TASK PROMPT: Could you write out the lines below exactly, beginning with the first and finishing with the one that contains "We ran r2SCAN + SOC on Ag<sub>2</sub>MgO<sub>4</sub>"?

Collected data:

Simulation summary

When Ag<sub>3</sub>PO<sub>4</sub> (I-42m) is calculated with HSE06 + SOC, the number density of carriers of each sign without doping at 900 K is 5e+15 cm^-3.

We ran r2SCAN + SOC on Ag<sub>2</sub>MgO<sub>4</sub> (I4<sub>1</sub>/a) (remark: The undoped crystal's own electrons and holes change the coefficient by 10 μV/K or more up to 10¹⁸ per cm³ at 900 K, and the second set's often at heavier doping and lower temperature too. Those values hang on the gap, and on giving electrons and holes the same relaxation time. r2SCAN usually makes a gap too narrow; The holes are so heavy that they may hop rather than move in bands, which the calculation assumes) and found that its number density of carriers of each sign without doping at 900 K is 2.7e+17 cm^-3.

When Ba<sub>2</sub>Pt<sub>3</sub>O<sub>8</sub> (C2/m) is calculated with r2SCAN + SOC (remark: The undoped crystal's own electrons and holes change the coefficient by 10 μV/K or more up to 10¹⁸ per cm³ at 900 K, and the second set's often at heavier doping and lower temperature too. Those values hang on the gap, and on giving electrons and holes the same relaxation time. r2SCAN usually makes a gap too narrow. HSE06 gives these bands a gap of 2.56 eV), the number density of carriers of each sign without doping at 600 K is 5.2e+15 cm^-3 and the number density of carriers of each sign without doping at 900 K is 4.7e+17 cm^-3.

We ran hybrid DFT (HSE06) on ErZnAsO (P4/nmm) and found that its number density of carriers of each sign without doping at 900 K is 3.4e+15 cm^-3.

When CaSn4Te5 (Immm) is calculated with HSE06 + SOC, the number density of carriers of each sign without doping at 300 K is 7.4e+14 cm^-3, the number density of carriers of each sign without doping at 600 K is 1.7e+17 cm^-3 and the number density of carriers of each sign without doping at 900 K is 1.9e+18 cm^-3.

When Pt<sub>5</sub>PbSi (P4/mmm) is calculated with r2SCAN + SOC (remark: The undoped crystal's own electrons and holes change the coefficient by 10 μV/K or more up to 10²¹ per cm³ at 300 K, up to 10²¹ at 600 K and up to 10²¹ at 900 K, and the second set's often at heavier doping and lower temperature too. Those values, of which some even have their sign reversed, hang on the overlap, and on giving electrons and holes the same relaxation time. HSE06 gives these bands no gap), the number density of carriers of each sign without doping at 300 K is 1.1e+21 cm^-3, the number density of carriers of each sign without doping at 600 K is 1.1e+21 cm^-3 and the number density of carriers of each sign without doping at 900 K is 1.2e+21 cm^-3.

We ran HSE06 + SOC on Ba<sub>5</sub>PtSe<sub>4</sub> (I4/mmm) and found that its number density of carriers of each sign without doping at 900 K is 2e+15 cm^-3.

When Zr<sub>3</sub>Al<sub>4</sub>C<sub>6</sub> (R-3m) is calculated with HSE06 + SOC, the number density of carriers of each sign without doping at 300 K is 1.2e+21 cm^-3, the number density of carriers of each sign without doping at 600 K is 1.2e+21 cm^-3 and the number density of carriers of each sign without doping at 900 K is 1.2e+21 cm^-3.

When chalcostibite CuSbS<sub>2</sub> is calculated with r2SCAN + SOC (remark: The undoped crystal's own electrons and holes change the coefficient by 10 μV/K or more up to 10¹⁹ per cm³ at 900 K, and the second set's often at heavier doping and lower temperature too. Those values, of which some even have their sign reversed, hang on the gap, and on giving electrons and holes the same relaxation time. r2SCAN usually makes a gap too narrow. HSE06 gives these bands a gap of 1.60 eV), the number density of carriers of each sign without doping at 600 K is 2.6e+16 cm^-3 and the number density of carriers of each sign without doping at 900 K is 1.2e+18 cm^-3.

When Fe2VAl (Fm-3m) is calculated with r2SCAN + SOC (remark: The undoped crystal's own electrons and holes change the coefficient by 10 μV/K or more up to 10¹⁹ per cm³ at 300 K, up to 10²⁰ at 600 K and up to 10²⁰ at 900 K, and the second set's often at heavier doping and lower temperature too. Those values, of which some even have their sign reversed, hang on the gap, and on giving electrons and holes the same relaxation time), the number density of carriers of each sign without doping at 300 K is 1.8e+18 cm^-3, the number density of carriers of each sign without doping at 600 K is 2.3e+19 cm^-3 and the number density of carriers of each sign without doping at 900 K is 8e+19 cm^-3.

When NaGe<sub>3</sub>P<sub>3</sub> (Pmc2<sub>1</sub>) is calculated with HSE06 + SOC, the number density of carriers of each sign without doping at 900 K is 1.4e+15 cm^-3.

We ran HSE06 + SOC on Ag2HgSiTe3Se (Cm) and found that its number density of carriers of each sign without doping at 600 K is 4.6e+15 cm^-3 and its number density of carriers of each sign without doping at 900 K is 1.7e+17 cm^-3.

When Sc<sub>2</sub>OSe<sub>2</sub> (C2/m) is calculated with HSE06 + SOC, the number density of carriers of each sign without doping at 900 K is 7.8e+14 cm^-3.

We ran r2SCAN + SOC on Cu<sub>2</sub>CdIn<sub>2</sub>Se<sub>5</sub> (Cm) (remark: The undoped crystal's own electrons and holes change the coefficient by 10 μV/K or more up to 10¹⁹ per cm³ at 300 K, up to 10²⁰ at 600 K and up to 10²⁰ at 900 K, and the second set's often at heavier doping and lower temperature too. Those values, of which some even have their sign reversed, hang on the gap, and on giving electrons and holes the same relaxation time. r2SCAN can close a real gap. HSE06 gives these bands a gap of 0.58 eV) and found that its number density of carriers of each sign without doping at 300 K is 2.1e+18 cm^-3, its number density of carriers of each sign without doping at 600 K is 7.2e+18 cm^-3 and its number density of carriers of each sign without doping at 900 K is 1.6e+19 cm^-3.

When ordered Hg<sub>0.4</sub>Cd<sub>0.4</sub>Zn<sub>0.2</sub>Te (I-4m2) is calculated with HSE06 + SOC, the number density of carriers of each sign without doping at 300 K is 1.5e+13 cm^-3, the number density of carriers of each sign without doping at 600 K is 1.8e+16 cm^-3 and the number density of carriers of each sign without doping at 900 K is 2.7e+17 cm^-3.

We ran HSE06 + SOC on Ba<sub>3</sub>Ga<sub>2</sub>Sb<sub>4</sub> (C2/m) and found that its number density of carriers of each sign without doping at 300 K is 1.5e+20 cm^-3, its number density of carriers of each sign without doping at 600 K is 1.8e+20 cm^-3 and its number density of carriers of each sign without doping at 900 K is 2.4e+20 cm^-3.

We ran HSE06 + SOC on CdGa<sub>4</sub>As<sub>4</sub>Se (R3m) and found that its number density of carriers of each sign without doping at 600 K is 2.5e+14 cm^-3 and its number density of carriers of each sign without doping at 900 K is 1.6e+16 cm^-3.

When Ag<sub>3</sub>AsSe<sub>4</sub> (I-42m) is calculated with r2SCAN + SOC (remark: The undoped crystal's own electrons and holes change the coefficient by 10 μV/K or more up to 10¹⁹ per cm³ at 300 K, up to 10²⁰ at 600 K and up to 10²⁰ at 900 K, and the second set's often at heavier doping and lower temperature too. Those values, of which some even have their sign reversed, hang on the gap, and on giving electrons and holes the same relaxation time. r2SCAN usually makes a gap too narrow. HSE06 gives these bands a gap of 0.56 eV), the number density of carriers of each sign without doping at 300 K is 9.2e+17 cm^-3, the number density of carriers of each sign without doping at 600 K is 6.5e+18 cm^-3 and the number density of carriers of each sign without doping at 900 K is 2.9e+19 cm^-3.

When BiTeI (P3m1) is calculated with r2SCAN + SOC (remark: The undoped crystal's own electrons and holes change the coefficient by 10 μV/K or more up to 10¹⁹ per cm³ at 600 K and up to 10¹⁹ at 900 K, and the second set's often at heavier doping and lower temperature too. Those values, of which some even have their sign reversed, hang on the gap, and on giving electrons and holes the same relaxation time. r2SCAN usually makes a gap too narrow. HSE06 gives these bands a gap of 0.44 eV), the number density of carriers of each sign without doping at 300 K is 1.1e+16 cm^-3, the number density of carriers of each sign without doping at 600 K is 9.1e+17 cm^-3 and the number density of carriers of each sign without doping at 900 K is 5.9e+18 cm^-3.

We ran r2SCAN + SOC on Ag<sub>2</sub>BeGeSe<sub>4</sub> (I-4) (remark: The undoped crystal's own electrons and holes change the coefficient by 10 μV/K or more up to 10¹⁸ per cm³ at 900 K, and the second set's often at heavier doping and lower temperature too. Those values hang on the gap, and on giving electrons and holes the same relaxation time. r2SCAN usually makes a gap too narrow. HSE06 gives these bands a gap of 1.63 eV) and found that its number density of carriers of each sign without doping at 600 K is 6.4e+14 cm^-3 and its number density of carriers of each sign without doping at 900 K is 6.3e+16 cm^-3.

We ran r2SCAN + SOC on Hg<sub>3</sub>SeS<sub>2</sub> (Cmc2<sub>1</sub>) (remark: The undoped crystal's own electrons and holes change the coefficient by 10 μV/K or more up to 10¹⁹ per cm³ at 300 K, up to 10²⁰ at 600 K and up to 10²⁰ at 900 K, and the second set's often at heavier doping and lower temperature too. Those values, of which some even have their sign reversed, hang on the gap, and on giving electrons and holes the same relaxation time. r2SCAN can close a real gap. HSE06 gives these bands a gap of 0.23 eV) and found that its number density of carriers of each sign without doping at 300 K is 1.9e+18 cm^-3, its number density of carriers of each sign without doping at 600 K is 6.4e+18 cm^-3 and its number density of carriers of each sign without doping at 900 K is 1.4e+19 cm^-3.

When Ta<sub>4</sub>Co<sub>5</sub>As<sub>5</sub> (I-4) is calculated with HSE06 + SOC, the number density of carriers of each sign without doping at 900 K is 1.7e+16 cm^-3.

When Ag5ScF8 (C2) is calculated with r2SCAN + SOC (remark: The undoped crystal's own electrons and holes change the coefficient by 10 μV/K or more up to 10¹⁹ per cm³ at 900 K, and the second set's often at heavier doping and lower temperature too. Those values, of which some even have their sign reversed, hang on the gap, and on giving electrons and holes the same relaxation time. r2SCAN usually makes a gap too narrow. HSE06 gives these bands a gap of 2.71 eV; The holes are so heavy that they may hop rather than move in bands, which the calculation assumes), the number density of carriers of each sign without doping at 900 K is 1.4e+17 cm^-3.

When ZrGeTeSe<sub>3</sub> (Cmc2<sub>1</sub>) is calculated with HSE06 + SOC, the number density of carriers of each sign without doping at 600 K is 1.2e+16 cm^-3 and the number density of carriers of each sign without doping at 900 K is 3.8e+17 cm^-3.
DFT results

Q: What does DFT (r2SCAN) give for FrLuS2 (space group P63/mmc)?
A: The wavenumber of the lowest-lying optical phonon at the Brillouin zone centre (negative if imaginary) is 34.34 1/cm, the relative permittivity ε_r (electronic contribution, averaged over directions) is 4.865, the long-wavelength refractive index n_∞ averaged over polarisation directions is 2.206 and the signed birefringence (n_ε − n_ω) is -0.081.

Simulation summary

formula	space group	expt.	functional	V/N [Å³ per atom]
As2Se3	R-3m	As2Se3 (P21/c): volume 25.93 Å³/atom (diffraction)	PBE+D3(BJ)	22.3
cesium silver antimony chloride double perovskite	-	volume 30.32 Å³/atom (213 K, diffraction)	PET-OMAD-S+D3(BJ) (machine-learned potential)	28.4
CaSrZr2O6	Amm2, no. 38	-	MACE-MPA-0 (machine-learned potential)	14.9
CdBiO2Cl	P2_1/m, no. 11	volume 18.65 Å³/atom (293 K, diffraction)	MACE-MPA-0+D3(BJ) (machine-learned potential)	19.1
Calculated properties

## CH₃C(CH₃)CH₃* → CH₃C(CH₂)CH₃* + H* on Ru(0001)
rev-vdW-DF2 results
remark: the saddle is mainly another motion than the bond's breaking
breaking C-H bond distance at the TS: 1.16 Å
imaginary frequency of the transition state (magnitude, rigid slab): 170 cm-1
net QTAIM charge on the adsorbate in the transition state: -0.13 e
ZPE difference between transition state and initial state: -0.05 eV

Simulation summary

monoclinic La6SnSb5 (C2/m) was studied in r²SCAN+rVV10, where its La 5d partial density of states at the Fermi level per eV per La atom equals 0.31, its La 4f partial density of states at the Fermi level per eV per La atom equals 0.089, its Sn 5s partial density of states at the Fermi level per eV per Sn atom equals 0.002, its Sn 5p partial density of states at the Fermi level per eV per Sn atom equals 1.96, its Sb 5s partial density of states at the Fermi level per eV per Sb atom equals 0.003 and its Sb 5p partial density of states at the Fermi level per eV per Sb atom equals 0.35.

Formula	Space group	Case	Method	Remark	Result	experimental value
monoclinic NiSnNb2O8	C2/m, No. 12	-	LDA	doubtful	CBM effective mass 3.86 m₀	-
orthorhombic ordered Si0.5Ge0.5	Imm2, No. 44	+1.6% uniaxial strain along [100], other dimensions held	GFN1-xTB (tight binding)	-	E(ε) − E(0) 2.407 meV/atom; uniaxial stress σ (positive in tension) 2.038 GPa	-
B2AlP3	P3m1	-	MACE-MPA-0 (machine-learned potential)	-	cell volume per atom 14 Å3/atom	-
monoclinic SnGe3Se3Te	Pm, No. 6	-	rev-vdW-DF2	-	hole effective mass (harmonic mean over directions) 0.312 m₀	-
trigonal ZrSSe	P3m1, No. 156	-	optB88-vdW	-	G_Hill 25.05 GPa; Hill Young's modulus E_H 61.53 GPa; second-order elastic constant C11 124.7 GPa; second-order elastic constant C12 26.65 GPa; second-order elastic constant C13 10.97 GPa	-
NiO	P4/nmm	-	vdW-DF-C09	-	cell volume per atom 10 Å3/atom	NiO (Fm-3m): volume = 9.11 Å³/atom (diffraction)
tetragonal Cs4TiSnCl12	P4/mmm, No. 123	-	PET-MAD-S 1.6 (machine-learned potential)	-	compression modulus 11 GPa	-
ordered SnS1.5Se0.5	-	two-dimensional crystal, +3% uniaxial strain along a shortest lattice vector	r²SCAN	-	E(ε) − E(0) 7.192 meV/atom; σ_2D (uniaxial, tensile positive) 1.896 N/m	-
orthorhombic LaTiSi2	Pmn21, No. 31	+1% biaxial strain in the (001) plane, other dimensions held	r²SCAN	-	density of states within about 0.2 eV of the Fermi energy 0.617 states/eV per atom	-
orthorhombic CrPd2NiB2	C222, No. 21	-	GGA-PBE	-	a-axis lattice constant 5.256 Å; cell parameter along the b axis 8.657 Å; lattice constant c 9.312 Å	-
trigonal selenium (Se)	P3121, No. 152	+2% uniaxial strain along [11-20], other dimensions held	LDA	doubtful: the gap is so narrow that the bands may be inverted	CBM effective mass 0.07 m₀	-
wurtzite cadmium selenide	-	at 2 GPa	r²SCAN	-	hole effective mass (harmonic mean over directions) 0.283 m₀	CdSe (P63mc) at ambient pressure: hole mass = 0.6 m_e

asymmetric 14.6° tilt grain boundary about [0001], (5 -9 4 0)/(1 -3 2 0) in hcp Ru by GGA-PBEsol (remark: not checked against measurements) → grain boundary formation energy 1.84 J m⁻²
Σ21 (111) twist grain boundary in fluorite NiSi2 by RPBE (remark: not checked against measurements) → σGB (grain boundary energy) 0.658 J m⁻²
the (011) twin boundary in monoclinic ZrO2 by GGA-PBEsol (remark: not checked against measurements; may depend on the cell's size) → σGB (grain boundary energy) 0.574 J m⁻²
the asymmetric 52.2° grain boundary (3 -4 0)/(2 -11 10) (Σ75) in CsCl-type IrAl by RPBE (remark: not checked against measurements) → grain boundary formation energy 1.34 J m⁻²
the Σ49 (9-14)[11-2] symmetric tilt grain boundary in bcc W by RPBE (remark: the same calculation in r2SCAN missed its lab check) → σGB (grain boundary energy) 2.668 J m⁻²
Σ3 (110) twist grain boundary in fluorite CoSi2 by r2SCAN meta-GGA (remark: not checked against measurements) → grain boundary formation energy 0.712 J m⁻², ΔV/A 0.10 angstrom
Σ33 (714)[11-2] symmetric tilt grain boundary in fcc Rh by r2SCAN meta-GGA (remark: this method missed its lab check) → grain boundary formation energy 1.587 J m⁻², ΔV/A 0.34 angstrom
Σ19 (116)[1-10] symmetric tilt grain boundary in rock-salt MgO by GGA-PBEsol (remark: not checked against measurements) → σGB (grain boundary energy) 2.151 J m⁻²
the Σ3 (111)[1-10] symmetric tilt grain boundary in CsCl-type RhAl by RPBE (remark: not checked against measurements) → σGB (grain boundary energy) 1.452 J m⁻²
the Σ99 (771)[1-10] symmetric tilt grain boundary in rock-salt TiN by RPBE (remark: not checked against measurements; a lower structure may exist) → σGB (grain boundary energy) 1.583 J m⁻²
Σ3 (110)/(114) [1-10] asymmetric tilt GB in bcc Ta by r2SCAN meta-GGA (remark: this method missed its lab check; may depend on the cell's size) → σGB (grain boundary energy) 1.080 J m⁻², ΔV/A 0.16 angstrom
asymmetric tilt GB with tilt axis [110], misorientation angle 45.0° and boundary planes (-2 2 7) and (-5 5 3) in CsCl-type NiAl by GGA-PBEsol (remark: not checked against measurements) → grain boundary formation energy 1.06 J m⁻²
(101)[010] symmetric tilt grain boundary in θ-CuAl2 by r2SCAN meta-GGA (remark: not checked against measurements; a lower structure may exist; sensitive to the k-points) → σGB (grain boundary energy) 0.217 J m⁻², ΔV/A -0.04 angstrom
(20-25) twin grain boundary in WC-structured TaN by r2SCAN meta-GGA (remark: not checked against measurements) → grain boundary formation energy 2.211 J m⁻², ΔV/A 0.46 angstrom
asymmetric Σ3 [1-10] tilt boundary with (22-1) and (001) boundary planes in RuAl with the CsCl structure by GGA-PBEsol (remark: not checked against measurements) → σGB (grain boundary energy) 1.281 J m⁻²
WC(10-13) twin GB (WC prototype) by GGA-PBEsol (remark: not checked against measurements) → σGB (grain boundary energy) 2.776 J m⁻²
First-principles data

| crystal | space group | case | functional | remark | result |
|---|---|---|---|---|---|
| wurtzite GaN | P63mc | P on N's site next to interstitial H, charge 0, spin 1/2, about Cs symmetry, nucleus: Ga with 3 N at 1.93 Å and 1 P at 2.22 Å, 2.51 Å from the atom with the most spin, mean of 2 alike | DD-PBE0 on HSE06 geometries | this charge is never the stable one | quadrupole coupling eQVzz/h of ⁶⁹Ga 4.67 MHz; net spin on the atom (in its Voronoi cell) 0.018 electrons |
| monoclinic Ga₂O₃ | - | H interstitial defect paired with the Ga vacancy (Hᵢ–V_Ga), charge -1, spin 1/2, on the Ga site with 4 O at a mean 1.84 Å, about Cs symmetry, nucleus: Ga with 6 O at 1.92 to 2.09 Å, 1.98 Å from the atom with the most spin, mean of 2 alike | HSE06 | - | quadrupole coupling eQVzz/h of ⁶⁹Ga 11.5 MHz; field-gradient asymmetry η 0.16; net spin on the atom (in its Voronoi cell) -0.007 electrons; net s spin on the atom (in its PAW sphere) -0.005 electrons; net p spin on the atom (in its PAW sphere) -0.008 electrons; net d spin on the atom (in its PAW sphere) 0.001 electrons |
| InGaZnO₄ | P2/m | In vacancy paired with an Al atom occupying a Zn lattice site (V_In–Al_Zn), Ga and Zn ordered in rows, charge -1, spin 1/2, on the In site with 6 O at a mean 2.19 Å, about Cs symmetry, nucleus: Ga with 5 O at 1.87 to 2.17 Å, 3.7 Å from the atom with the most spin, mean of 2 alike | PBEsol on HSE06 geometries | - | quadrupole coupling eQVzz/h of ⁶⁹Ga 7.80 MHz; net spin on the atom (in its Voronoi cell) 0.000 electrons |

SOLUTION TO THIS EXERCISE:
Simulation summary

When Ag<sub>3</sub>PO<sub>4</sub> (I-42m) is calculated with HSE06 + SOC, the number density of carriers of each sign without doping at 900 K is 5e+15 cm^-3.

We ran r2SCAN + SOC on Ag<sub>2</sub>MgO<sub>4</sub> (I4<sub>1</sub>/a) (remark: The undoped crystal's own electrons and holes change the coefficient by 10 μV/K or more up to 10¹⁸ per cm³ at 900 K, and the second set's often at heavier doping and lower temperature too. Those values hang on the gap, and on giving electrons and holes the same relaxation time. r2SCAN usually makes a gap too narrow; The holes are so heavy that they may hop rather than move in bands, which the calculation assumes) and found that its number density of carriers of each sign without doping at 900 K is 2.7e+17 cm^-3.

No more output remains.